Use the text on boards of directors and agency theory to answer these questions.
1. Whose challenge are boards of directors accepting in the current business environment?
2. What are the cost of agency problems and the cost of actions taken to minimize them called?
3. What limited ability of stockholders does adverse selection refer to?

DOCUMENT TEXT —

* * * *

7. To mandate company compliance with legal and ethical dictates.
In the current business environment, boards of directors are accepting the challenge of shareholders and other stakeholders to become active in establishing the strategic initiatives of the companies that they serve.
Whenever there is a separation of the owners (principals) and the managers (agents) of a firm, the potential exists for the wishes of the owners to be ignored. This fact, and the recognition that agents are expensive, established the basis for a set of complex but helpful ideas known as agency theory. The cost of agency problems and the cost of actions taken to minimize agency problems are called agency costs.
Because owners have access to only a relatively small portion of the information that is available to executives about the performance of the firm and cannot afford to monitor every executive decision or action, executives are often free to pursue their own interests. This condition is known as the “moral hazard problem” or “shirking.”
The second major reason that agency costs are incurred is known as adverse selection. This refers to the limited ability that stockholders have to precisely determine the competencies and priorities of executives at the time that they are hired.

* * * *

SOURCE MATERIAL —

First-principles data

HSE gives 87R-silicon carbide (+1.6% biaxial strain in the (0001) plane) (remark: doubtful: the result may have an error that comes from the set-up or the analysis) a hole mass (harmonic mean over directions) of 0.560 m_e. Experimentally, unstrained SiC (phase not stated) has a hole mass of 1 m_e. r2SCAN+D3(BJ) gives triclinic C5H3BrN2O2 (P1, No. 1) (at 4 GPa) (remark: doubtful) a hole mass (harmonic mean over directions) of 2.027 m_e. GFN1-xTB (tight binding) gives wurtzite boron phosphide a hole mass (harmonic mean over directions) of 0.294 m_e. GGA-PBEsol predicts that tetragonal Zn2SnSe4 (I-4, No. 82) has a hole mass (harmonic mean over directions) of 0.207 m_e. GGA-PBEsol predicts that monoclinic K3NaAu2As2 (Pm, No. 6) has a hole mass (harmonic mean over directions) of 1.077 m_e. GGA-PBEsol predicts that cubic CsNa2Sb (Fm-3m, No. 225) has a hole mass (harmonic mean over directions) of 0.201 m_e, a shear modulus (Hill average) of 9.77 GPa, a Young's modulus (Hill average) of 25.07 GPa, an elastic constant C11 of 38.82 GPa and an elastic constant C12 of 9.44 GPa. r2SCAN+rVV10 predicts that C8H8N2Se2 (C2/c) (at 3 GPa) (remark: doubtful) has a hole mass (harmonic mean over directions) of 2.094 m_e. GGA-PBEsol predicts that hexagonal SrNiO3 (P63/mmc) (-3% uniaxial strain along [1-100]) (remark: doubtful) has a hole mass (harmonic mean over directions) of 3.466 m_e.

* * * *

EXERCISE RESULT —
1. The challenge of shareholders and other stakeholders.
2. Agency costs.
3. Their limited ability to precisely determine the competencies and priorities of executives at the time that they are hired.